After a little more than three months of action, the WPHL’s draw has been pretty good, ranging from about six thousand fans a game in the larger cities like Austin and Albuquerque—as many as nine thousand have come out in New Mexico—to more than four thousand in El Paso, Amarillo, and Belton (those Pagans, er, Wizards up in Waco aren’t doing as well). The league honchos are so pleased with those numbers that they’re already moving forward; next season there will be teams in Odessa-Midland, San Angelo, and Louisiana cities Lake Charles and Shreveport. The more distant future may include locales in Arizona and Colorado. The expansion will cleave the WPHL into two divisions and make it more entertaining for fans and players alike: Currently, the league schedule is a rather redundant gauntlet, with each club playing the five others twelve times, and then four of the six going on to playoff action.

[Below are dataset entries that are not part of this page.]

{"compound": "CoNiAgAl3", "space_group": "P4mm", "method": "LDA", "DOS within ~0.4 eV of EF [states/eV per atom]": 0.417, "DOS spin polarization near EF [%]": 1.36, "largest local spin magnetic moment μ_spin [μ_B]": 0.380}
{"compound": "La2TiN2Te2", "space_group": "I4/mmm", "system": "on the lattice of La2TiN2Se2", "method": "PBEsol", "DOS within ~0.2 eV of EF [states/eV per atom]": 0.094}
{"compound": "BaTaCoO6", "space_group": "P312", "system": "magnetic moments in a 120° spiral", "method": "PBEsol", "net magnetization [Bohr magnetons per atom]": 0.00}
{"compound": "K2AgAuTe2", "space_group": "P-6m2", "method": "HSE06", "atomic volume [A^3/atom]": 32.2}
{"compound": "In7Pb5", "space_group": "Pmm2", "system": "under biaxial strain of +2.25% in the (001) plane, other dimensions fixed", "method": "r²SCAN", "remark": "doubtful", "energy relative to the unstrained structure [meV atom⁻¹]": 7.902}
{"compound": "Ca2Pt4AgSb3", "space_group": "P-4m2", "method": "r²SCAN", "remark": "doubtful", "DOS within ~0.2 eV of EF [states/eV per atom]": 0.380}
{"compound": "Co2Pt", "space_group": "C2/m", "system": "all spins aligned parallel", "method": "r²SCAN", "largest local spin magnetic moment μ_spin [μ_B]": 2.054}
{"compound": "Rb3TaTe4", "space_group": "I-43m", "method": "PET-OMat-S (machine-learned potential)", "frequency of the lowest Γ-point optical mode (negative values denote imaginary frequencies) [cm-1]": 35.31}
{"compound": "Y2CoCrO6", "space_group": "R-3", "method": "PBEsol", "isotropic shear modulus μ (Hill approximation) [GPa]": 82.30, "E_Hill [GPa]": 218.2, "elastic modulus C11 [GPa]": 356.8, "elastic modulus C12 [GPa]": 188.2, "elastic modulus C13 [GPa]": 135.7, "elastic modulus C33 [GPa]": 277.0}
{"compound": "pyrochlore Sc2Si2O7", "space_group": "Fd-3m", "system": "shear strain of +4.5% between the [001] and [110] directions", "method": "r²SCAN", "theoretical band gap [eV]": 4.19}
{"compound": "GeH3BCl5PSn", "space_group": "P2_1/m", "system": "under 1 GPa pressure", "method": "HSE06+D3(BJ)", "me* [m_e]": 1.01}
{"compound": "Ba2TbSbO6", "space_group": "Fm-3m", "method": "LDA", "net magnetization [Bohr magnetons per atom]": 0.60}
{"compound": "Ga6N2P3Sb", "space_group": "Pm", "method": "MACE-MPA-0 (machine-learned potential)", "enthalpy of formation [eV per atom]": -0.19}
{"compound": "Ag2CdGeSSe3", "space_group": "P1", "method": "HSE06", "ΔE relative to the Cm configuration [meV atom⁻¹]": 0.980}
{"compound": "VCuO2", "space_group": "P6_3/mmc", "system": "at the lattice parameters of ScCuO2", "method": "r²SCAN", "net magnetization [Bohr magnetons per atom]": 0.50}
{"compound": "Si7C", "space_group": "Pmm2", "system": "at the lattice parameters of Ge7C", "method": "r²SCAN", "mean NN distance [Å]": 2.223, "average Si-site bond length (first coordination sphere) [Å]": 2.364}
{"compound": "Mo2Co3Si4", "space_group": "Imm2", "system": "under biaxial strain of +3.6% in the (001) plane, other dimensions fixed", "method": "mBEEF", "DOS within ~0.2 eV of EF [states/eV per atom]": 0.752}
{"compound": "FeTe", "space_group": "P6_3/mmc", "method": "PET-OMat-S (machine-learned potential)", "enthalpy of formation [eV per atom]": 0.08}
{"compound": "MgCdPd4Ga2", "space_group": "P4/mmm", "method": "r²SCAN+rVV10", "DOS within ~0.2 eV of EF [states/eV per atom]": 0.367}
{"compound": "MnNi3S4", "space_group": "P-43m", "system": "on the lattice of ZnNi3S4", "method": "PBEsol+DMFT", "theoretical band gap [eV]": 0.00}
{"compound": "CsScH2P2O8", "space_group": "P2_1/c", "system": "under uniaxial strain of +4.5% in the [100] direction, other dimensions fixed", "method": "r²SCAN", "mean NN distance [Å]": 1.520, "shortest P–X distance (X in the first shell) [Å]": 1.518, "distance from P to its farthest first-shell neighbor [Å]": 1.611}
{"compound": "MnPtNiIn", "space_group": "F-43m", "system": "under 4 GPa pressure", "method": "WC", "DOS within ~0.2 eV of EF [states/eV per atom]": 0.588, "average Fermi velocity [10⁵ m/s]": 5.294, "DOS spin polarization near EF [%]": -28.11, "largest local spin magnetic moment μ_spin [μ_B]": 3.586}
{"compound": "Al2TaC2", "space_group": "C2/c", "method": "PET-OMAD-S (machine-learned potential)", "enthalpy of formation [eV per atom]": 0.04}
{"compound": "BaV3O8", "space_group": "P2_1/m", "method": "PBEsol+DMFT", "max. long-lived d moment (PM state) [μ_B]": 0.921, "maximum instantaneous local moment of a d shell [μ_B]": 1.595}
{"compound": "Co3Ni3Pd2", "space_group": "Pmmm", "method": "PBEsol", "net magnetization [Bohr magnetons per atom]": 1.02}
{"compound": "Hf2ZrSn2Se10", "space_group": "P-3m1", "method": "rev-vdW-DF2", "atomic volume [A^3/atom]": 25.6}
{"compound": "Sn7S2Se2Te3", "space_group": "C2/m", "system": "+3% uniaxial strain along [100]", "method": "PET-OMAD-S (machine-learned potential)", "energy relative to the unstrained structure [meV atom⁻¹]": 5.387, "uniaxial stress σ (positive in tension) [GPa]": 1.935}
{"compound": "CH3N3O2S", "space_group": "P-1", "measured": "a = 5.624, b = 5.95, c = 7.633 Å (single crystal, 120 K, single-crystal X-ray diffraction, on the paper's own axes)", "method": "HSE06+D3", "unit-cell edge length a [Å]": 5.680, "lattice parameter b [Å]": 5.938, "length of lattice vector c [Å]": 7.621, "calculated density [g/cc]": 1.762, "mean NN distance [Å]": 1.210}
{"compound": "MnCr2PbSe6", "space_group": "R3", "method": "r²SCAN", "atomic volume [A^3/atom]": 22.5}
{"compound": "MgSc2TiO", "space_group": "P4/mmm", "method": "MACE-MPA-0 (machine-learned potential)", "bulk modulus B0 [GPa]": 98}
{"compound": "TaWIr3Co3", "space_group": "Amm2", "system": "under 5 GPa pressure", "method": "HSE06", "DOS within ~0.2 eV of EF [states/eV per atom]": 0.156, "DOS spin polarization near EF [%]": 23.67, "largest local spin magnetic moment μ_spin [μ_B]": 1.774}
{"compound": "Pb2Ge3C", "space_group": "Cm", "system": "under 8 GPa pressure", "method": "PBEsol", "DOS within ~0.2 eV of EF [states/eV per atom]": 0.118}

While the great number of northern and Midwestern transplants in Texas probably has something to do with the league’s early success, it really isn’t so unlikely that Texas, ever the football state, would be the perfect place for hockey. It’s a rough-and-tumble sport played by well-mannered hotheads, blue-collar workers, and prodigious snuff dippers. Really, the only difference between a small town in Alberta and a small town in Texas is the frozen pond in the back. Hockey is a fairly simple action-packed game that offers a little of everything to fans of more familiar sports. Enjoy the way football combines speed, grace, and violence? Try it on ice skates, with the occasional brawl added in. Prefer the subtle pleasures of baseball? Well, the mano a mano duel between pitcher and hitter is approximated when the goalie faces down a winger on a breakaway. Hockey also has the constant motion of basketball, but without that damnable habit of constant scoring. If anything, the game is most like soccer, except you don’t use your head. That’s what your teeth are for.
THE EXPO CENTER’S BIG TRACTOR pull isn’t merely turning the team into the Mall Bats; it’s also putting them on the WPHL’s longest possible road trip—a straight shot to Albuquerque, then back through Amarillo and El Paso.